The given equation of circle is as follows :-
$x^2+y^2-2 x+4 y+c=0$ ...(i)
$x^2+y^2+2 x-4 y+c=0$ ...(ii)
Radius and centre of circle (i) is
$r_1=\sqrt{(-1)^2+(2)^2-c}=\sqrt{5-c}$ and $c_1=(+1,-2)$
Radius and centre of circle (ii) is
$r_2=\sqrt{(1)^2+(-2)^2-c}=\sqrt{5-c}$ and $c_2=(-1,2)$
$\because$ Circle (i) and (ii) have four common tangents.
$\begin{aligned} & \therefore \quad r_1+r_2 < \left|c_1 c_2\right| \\ & \Rightarrow \quad \sqrt{5-c}+\sqrt{5-c} < \sqrt{4+16} \\ & \Rightarrow \quad 2 \sqrt{5-c} < \sqrt{20} \Rightarrow 4(5-c) < 20\end{aligned}$
$\Rightarrow 5-c < 5 \Rightarrow c>0$ ...(i)

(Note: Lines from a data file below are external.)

Relaxed structures: Sc3Te4

In Sc3Te4, one Sc atom in 12 (site 1 of 2) was replaced by V, Zr or La. All runs used one cell of 28 atoms, in which the atoms and the lattice relaxed.

Sc3Te4 (Cmmm), relaxed in r2SCAN:
{"group": "Cmmm", "cell": {"a": 8.368, "b": 11.562, "c": 4.132}, "sites": [["Sc", "2a", 0, 0, 0], ["Sc", "4f", 0.25, 0.25, 0.5], ["Te", "4h", 0.249, 0, 0.5], ["Te", "4i", 0, 0.2558, 0]]}

Sc3Te4 (Cmmm), relaxed in PBEsol:
{"group": "Cmmm", "cell": {"a": 8.227, "b": 11.376, "c": 4.058}, "sites": [["Sc", "2a", 0, 0, 0], ["Sc", "4f", 0.25, 0.25, 0.5], ["Te", "4h", 0.2463, 0.5, 0.5], ["Te", "4i", 0, 0.2585, 0]]}

Sc3Te4 (Cmmm), relaxed in HSE06:
{"group": "Cmmm", "cell": {"a": 8.333, "b": 11.507, "c": 4.11}, "sites": [["Sc", "2a", 0, 0, 0], ["Sc", "4f", 0.25, 0.25, 0.5], ["Te", "4h", 0.2498, 0, 0.5], ["Te", "4i", 0, 0.2564, 0]]}

V substituting for Sc (site 1 of 2) in Sc3Te4 (Cmmm), 1 in 12, spin-polarized, relaxed in r2SCAN:
{"group": "Immm", "cell": {"a": 8.371, "b": 11.527, "c": 16.504}, "sites": [["Sc", "2c", 0, 0, 0.5], ["Sc", "4i", 0, 0, 0.2486], ["Sc", "16o", 0.2489, 0.2487, 0.1244], ["Te", "4g", 0, 0.2496, 0], ["Te", "4h", 0, 0.2564, 0.5], ["Te", "8l", 0, 0.2564, 0.2503], ["Te", "8m", 0.244, 0, 0.1224], ["Te", "8m", 0.2485, 0, 0.3749], ["V", "2a", 0, 0, 0]]}

V substituting for Sc (site 1 of 2) in Sc3Te4 (Cmmm), 1 in 12, spin-polarized, relaxed in PBEsol:
{"group": "Immm", "cell": {"a": 8.235, "b": 11.344, "c": 16.164}, "sites": [["Sc", "2c", 0, 0, 0.5], ["Sc", "4i", 0, 0, 0.2483], ["Sc", "16o", 0.2494, 0.2493, 0.1246], ["Te", "4g", 0, 0.249, 0], ["Te", "4h", 0, 0.2591, 0.5], ["Te", "8l", 0, 0.2593, 0.2502], ["Te", "8m", 0.2464, 0.5, 0.1253], ["Te", "8m", 0.2466, 0, 0.1204], ["V", "2a", 0, 0, 0]]}

V substituting for Sc (site 1 of 2) in Sc3Te4 (Cmmm), 1 in 12, spin-polarized, relaxed in HSE06:
{"group": "Immm", "cell": {"a": 8.338, "b": 11.477, "c": 16.443}, "sites": [["Sc", "2c", 0, 0, 0.5], ["Sc", "4i", 0, 0, 0.2487], ["Sc", "16o", 0.249, 0.2487, 0.1244], ["Te", "4g", 0, 0.2511, 0], ["Te", "4h", 0, 0.2571, 0.5], ["Te", "8l", 0, 0.257, 0.2503], ["Te", "8m", 0.2451, 0, 0.123], ["Te", "8m", 0.2491, 0, 0.3749], ["V", "2a", 0, 0, 0]]}

Zr substituting for Sc (site 1 of 2) in Sc3Te4 (Cmmm), 1 in 12, relaxed in r2SCAN:
{"group": "Immm", "cell": {"a": 8.358, "b": 11.561, "c": 16.506}, "sites": [["Sc", "2c", 0, 0, 0.5], ["Sc", "4i", 0, 0, 0.2511], ["Sc", "16o", 0.2457, 0.248, 0.1238], ["Te", "4g", 0, 0.259, 0], ["Te", "4h", 0, 0.2555, 0.5], ["Te", "8l", 0, 0.2551, 0.2506], ["Te", "8m", 0.2485, 0.5, 0.3743], ["Te", "8m", 0.2485, 0, 0.375], ["Zr", "2a", 0, 0, 0]]}

Zr substituting for Sc (site 1 of 2) in Sc3Te4 (Cmmm), 1 in 12, relaxed in PBEsol:
{"group": "Immm", "cell": {"a": 8.22, "b": 11.371, "c": 16.199}, "sites": [["Sc", "2c", 0, 0, 0.5], ["Sc", "4i", 0, 0, 0.2504], ["Sc", "16o", 0.2465, 0.2484, 0.1241], ["Te", "4g", 0, 0.2616, 0], ["Te", "4h", 0, 0.2583, 0.5], ["Te", "8l", 0, 0.258, 0.2506], ["Te", "8m", 0.2434, 0.5, 0.3745], ["Te", "8m", 0.2467, 0.5, 0.1253], ["Zr", "2a", 0, 0, 0]]}

Zr substituting for Sc (site 1 of 2) in Sc3Te4 (Cmmm), 1 in 12, relaxed in HSE06:
{"group": "Immm", "cell": {"a": 8.325, "b": 11.494, "c": 16.418}, "sites": [["Sc", "2c", 0, 0, 0.5], ["Sc", "4i", 0, 0, 0.2508], ["Sc", "16o", 0.2431, 0.2463, 0.1231], ["Te", "4g", 0, 0.2615, 0], ["Te", "4h", 0, 0.2562, 0.5], ["Te", "8l", 0, 0.2557, 0.251], ["Te", "8m", 0.2468, 0.5, 0.3741], ["Te", "8m", 0.2484, 0, 0.3748], ["Zr", "2a", 0, 0, 0]]}

La substituting for Sc (site 1 of 2) in Sc3Te4 (Cmmm), 1 in 12, relaxed in r2SCAN:
{"group": "Immm", "cell": {"a": 8.383, "b": 11.622, "c": 16.726}, "sites": [["La", "2a", 0, 0, 0], ["Sc", "2c", 0, 0, 0.5], ["Sc", "4i", 0, 0, 0.2519], ["Sc", "16o", 0.2499, 0.25, 0.3748], ["Te", "4g", 0, 0.2736, 0], ["Te", "4h", 0, 0.2552, 0.5], ["Te", "8l", 0, 0.2535, 0.2496], ["Te", "8m", 0.2373, 0.5, 0.3646], ["Te", "8m", 0.2463, 0, 0.3755]]}

La substituting for Sc (site 1 of 2) in Sc3Te4 (Cmmm), 1 in 12, relaxed in PBEsol:
{"group": "Immm", "cell": {"a": 8.237, "b": 11.431, "c": 16.414}, "sites": [["La", "2a", 0, 0, 0], ["Sc", "2c", 0, 0, 0.5], ["Sc", "4i", 0, 0, 0.2518], ["Sc", "16o", 0.25, 0.2502, 0.3749], ["Te", "4g", 0, 0.2765, 0], ["Te", "4h", 0, 0.2579, 0.5], ["Te", "8l", 0, 0.2562, 0.2497], ["Te", "8m", 0.2321, 0.5, 0.3644], ["Te", "8m", 0.2488, 0.5, 0.1246]]}

La substituting for Sc (site 1 of 2) in Sc3Te4 (Cmmm), 1 in 12, relaxed in HSE06:
{"group": "Immm", "cell": {"a": 8.345, "b": 11.555, "c": 16.633}, "sites": [["La", "2a", 0, 0, 0], ["Sc", "2c", 0, 0, 0.5], ["Sc", "4i", 0, 0, 0.2516], ["Sc", "16o", 0.2487, 0.2493, 0.1249], ["Te", "4g", 0, 0.2753, 0], ["Te", "4h", 0, 0.2559, 0.5], ["Te", "8l", 0, 0.2542, 0.2498], ["Te", "8m", 0.2355, 0.5, 0.3643], ["Te", "8m", 0.2469, 0, 0.3755]]}

Relaxed surfaces of PtIn (P6/mmm)

Miller indices refer to the conventional cell with roughly a = 5.5 Å, c = 4.5 Å. A slab's termination, or an adsorbate's site, needn't be the most stable one. Unless it was free, the lattice is the bulk crystal's, which may come from another functional.

A (0001) slab (9 In and 9 Pt atoms), relaxed in r2SCAN with the first 6 atoms held:
18
Lattice="5.5881 0 0 -2.794 4.8394 0 0 0 25.7197" pbc="T T F"
In 2.794 1.613 11.722
In 0 3.226 11.722
In 0 0 13.998
Pt 2.794 0 13.998
Pt -1.397 2.42 13.998
Pt 1.397 2.42 13.998
In 2.794 1.613 7.122
In 0 3.226 7.122
In 0 0 9.382
Pt 2.794 0 9.477
Pt -1.397 2.42 9.477
Pt 1.397 2.42 9.477
In 2.794 1.613 16.259
In 0 3.226 16.259
Pt 2.794 0 18.406
Pt -1.397 2.42 18.406
Pt 1.397 2.42 18.406
In 0 0 18.726

A (0001) slab (18 In and 18 Pt atoms), relaxed in r2SCAN:
36
Lattice="5.5881 0 0 0 9.6788 0 0 0 27.9956" pbc="T T F"
In 0 6.562 7.21
In 2.794 7.956 7.21
In 0 0.054 9.324
In 2.794 4.785 9.324
Pt 2.794 0.03 9.475
Pt 0 4.809 9.475
Pt 1.397 7.259 9.514
Pt 4.191 7.259 9.514
Pt 1.397 2.42 9.573
Pt 4.191 2.42 9.573
In 2.794 1.589 11.723
In 0 3.25 11.723
In 0 6.47 11.724
In 2.794 8.049 11.724
In 0 0 13.998
Pt 2.794 0 13.998
Pt 1.397 2.42 13.97
Pt 4.191 2.42 13.97
Pt 0 4.839 13.998
In 2.794 4.839 13.998
Pt 1.397 7.259 14.025
Pt 4.191 7.259 14.025
In 2.794 1.63 16.271
In 0 3.209 16.271
In 0 6.429 16.272
In 2.794 8.09 16.272
Pt 1.397 7.259 18.422
Pt 4.191 7.259 18.422
Pt 1.397 2.42 18.482
Pt 4.191 2.42 18.482
Pt 0 4.869 18.521
Pt 2.794 9.649 18.521
In 2.794 4.894 18.672
In 0 9.625 18.672
In 2.794 1.722 20.785
In 0 3.117 20.785

A (10-13) slab (48 In and 48 Pt atoms), relaxed in r2SCAN:
96
Lattice="5.5881 0 0 0 30.4301 0 0 0 25.9224" pbc="T T F"
Pt 1.44 27.923 7.413
Pt 4.148 27.923 7.413
In 0 3.63 7.732
In 2.794 18.848 7.741
In 2.794 25.569 7.68
In 0 10.494 7.918
In 2.794 2.385 8.039
Pt 0 25.753 8.037
Pt 2.794 10.601 8.137
In 0 17.489 8.089
Pt 1.391 8.286 8.813
Pt 4.197 8.286 8.813
Pt 1.391 23.483 8.767
Pt 4.198 23.483 8.767
In 2.794 29.751 8.86
In 0 14.504 8.986
In 2.794 5.97 9.196
In 0 21.157 9.167
In 2.794 12.916 9.344
Pt 0 5.995 9.381
Pt 2.794 21.19 9.372
In 0 28.082 9.587
Pt 1.412 3.719 10.148
Pt 4.176 3.719 10.148
Pt 1.379 18.908 10.146
Pt 4.209 18.908 10.146
In 2.794 9.747 10.607
In 0 24.945 10.555
In 0 1.381 10.726
Pt 2.794 1.361 10.747
Pt 0 16.603 10.849
In 2.794 16.582 10.76
In 0 8.13 11.103
In 2.794 23.332 11.063
Pt 1.41 14.24 11.421
Pt 4.179 14.24 11.421
Pt 1.402 29.501 11.451
Pt 4.186 29.501 11.451
In 0 5.073 12.054
In 0 11.952 12.133
In 2.794 20.284 12.055
In 2.794 27.188 12.141
Pt 2.794 11.967 12.214
Pt 0 27.177 12.198
In 2.794 3.563 12.524
In 0 18.85 12.536
Pt 1.398 24.859 12.934
Pt 4.19 24.859 12.934
Pt 1.398 9.656 12.988
Pt 4.19 9.656 12.988
In 2.794 0.522 13.399
In 0 15.665 13.386
Pt 0 7.339 13.724
Pt 2.794 22.549 13.708
In 2.794 7.327 13.781
In 0 22.564 13.789
In 2.794 14.231 13.867
In 0 29.442 13.868
Pt 1.402 5.014 14.471
Pt 4.186 5.014 14.471
Pt 1.41 20.276 14.501
Pt 4.179 20.276 14.501
In 0 26.386 14.82
In 2.794 11.184 14.859
Pt 0 17.912 15.073
In 0 2.704 15.197
Pt 2.794 2.725 15.175
In 2.794 17.933 15.162
In 2.794 24.768 15.315
In 0 9.57 15.367
Pt 1.412 0.366 15.774
Pt 4.176 0.366 15.774
Pt 1.379 15.608 15.776
Pt 4.209 15.608 15.776
In 0 6.433 16.335
Pt 0 28.52 16.541
Pt 2.794 13.325 16.551
In 2.794 21.599 16.579
In 2.794 28.545 16.726
In 0 13.359 16.756
In 0 20.011 16.936
In 2.794 4.764 17.063
Pt 1.391 26.23 17.109
Pt 4.197 26.23 17.109
Pt 1.391 11.032 17.156
Pt 4.198 11.032 17.156
In 0 17.026 17.833
Pt 2.794 23.914 17.785
In 2.794 1.7 17.884
Pt 0 8.762 17.886
In 0 24.021 18.005
In 0 0.455 18.191
In 2.794 8.947 18.243
In 2.794 15.668 18.181
Pt 1.44 6.593 18.509
Pt 4.148 6.593 18.509

A (20-21) slab (15 In and 15 Pt atoms), relaxed in r2SCAN:
30
Lattice="5.5881 0 0 2.794 10.3101 0 0 0 23.5985" pbc="T T F"
In 5.586 0.594 7.115
In 5.59 8.186 7.562
Pt 2.794 8.295 7.635
Pt 1.454 2.944 7.687
Pt 4.135 2.944 7.688
In 2.796 5.327 7.714
In 5.59 4.539 9.308
Pt 4.186 6.88 9.613
Pt 6.993 6.879 9.614
In 2.794 1.683 9.669
Pt 5.588 1.74 9.658
In 2.794 9.268 10.133
In 5.589 8.529 11.415
Pt 1.397 0.612 11.799
Pt 4.191 0.612 11.799
In 2.794 5.767 11.799
Pt 5.588 5.767 11.799
In 5.587 3.005 12.183
In 2.794 2.266 13.466
Pt 5.588 9.794 13.941
In 2.794 9.851 13.93
Pt 1.402 4.654 13.986
Pt 4.183 4.655 13.984
In 5.586 6.995 14.29
In 2.792 6.207 15.884
Pt 4.134 8.59 15.912
Pt 7.041 8.59 15.91
Pt 2.794 3.239 15.964
In 5.586 3.348 16.037
In 2.796 0.63 16.484

A (10-11) slab (30 In and 30 Pt atoms), relaxed in r2SCAN:
60
Lattice="5.5881 0 0 0 13.2875 0 0 0 30.9183" pbc="T T F"
Pt 1.439 11.68 7.482
Pt 4.149 11.68 7.482
In 2.794 0.62 8.091
In 0 7.149 8.171
In 2.794 9.703 8.732
Pt 0 9.841 8.823
In 0 3.199 8.874
Pt 2.794 3.252 8.982
In 2.794 5.865 9.229
In 0 12.573 9.469
Pt 1.412 8.004 10.436
Pt 4.176 8.004 10.436
Pt 1.407 1.389 10.518
Pt 4.181 1.389 10.518
In 2.794 3.547 11.647
In 0 10.1 11.594
In 0 6.229 12.082
Pt 2.794 6.263 12.125
Pt 0 12.879 12.145
In 2.794 12.86 12.127
In 0 2.318 12.743
In 2.794 8.98 12.687
Pt 1.392 4.498 13.804
Pt 4.196 4.498 13.804
Pt 1.393 11.111 13.79
Pt 4.195 11.111 13.79
In 2.794 6.637 14.911
In 0 13.247 14.914
Pt 0 2.712 15.459
In 2.794 2.712 15.459
In 0 9.356 15.459
Pt 2.794 9.356 15.459
In 0 5.465 16.004
In 2.794 12.075 16.007
Pt 1.392 0.926 17.115
Pt 4.196 0.926 17.115
Pt 1.393 7.601 17.128
Pt 4.195 7.601 17.128
In 0 3.106 18.175
In 2.794 9.732 18.231
Pt 0 5.833 18.773
In 2.794 5.852 18.791
Pt 2.794 12.449 18.793
In 0 12.483 18.836
In 2.794 1.877 19.271
In 0 8.612 19.325
Pt 1.407 4.035 20.401
Pt 4.181 4.035 20.401
Pt 1.412 10.708 20.482
Pt 4.176 10.708 20.482
In 0 6.139 21.449
In 2.794 12.847 21.69
Pt 2.794 2.172 21.936
In 0 2.225 22.045
Pt 0 8.871 22.096
In 2.794 9.009 22.186
In 0 11.563 22.748
In 2.794 4.804 22.828
Pt 1.439 7.032 23.436
Pt 4.149 7.032 23.436

A (10-10) slab (18 In and 18 Pt atoms), relaxed in r2SCAN:
36
Lattice="5.5881 0 0 0 9.1037 0 0 0 28.8582" pbc="T T F"
In 0 0 7.147
Pt 2.794 0 7.3
In 2.794 2.348 8.782
In 2.794 6.755 8.782
Pt 1.393 0 9.591
Pt 4.195 0 9.591
Pt 1.444 4.552 9.665
Pt 4.144 4.552 9.665
In 0 2.296 10.321
In 0 6.808 10.321
Pt 0 0 11.983
In 2.794 0 12.002
Pt 0 4.552 12.014
In 2.794 4.552 12.06
In 0 2.272 13.607
In 0 6.832 13.607
Pt 1.402 0 14.412
Pt 4.186 0 14.412
Pt 1.392 4.552 14.446
Pt 4.196 4.552 14.446
In 2.794 2.28 15.251
In 2.794 6.824 15.251
In 0 0 16.799
Pt 2.794 0 16.844
In 0 4.552 16.856
Pt 2.794 4.552 16.875
In 2.794 2.256 18.538
In 2.794 6.848 18.538
Pt 1.35 0 19.193
Pt 4.238 0 19.193
Pt 1.401 4.552 19.267
Pt 4.187 4.552 19.267
In 0 2.203 20.076
In 0 6.9 20.076
Pt 0 4.552 21.558
In 2.794 4.552 21.712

Radius of circles should be positive.
$\begin{aligned} & \therefore r_1>0 \\ & \Rightarrow \sqrt{5-c}>0 \Rightarrow 5-c>0\end{aligned}$
$\Rightarrow \quad c < 5$ ...(ii)
From eqn. (i) and (ii) $0 < c < 5$
Option (3) is correct.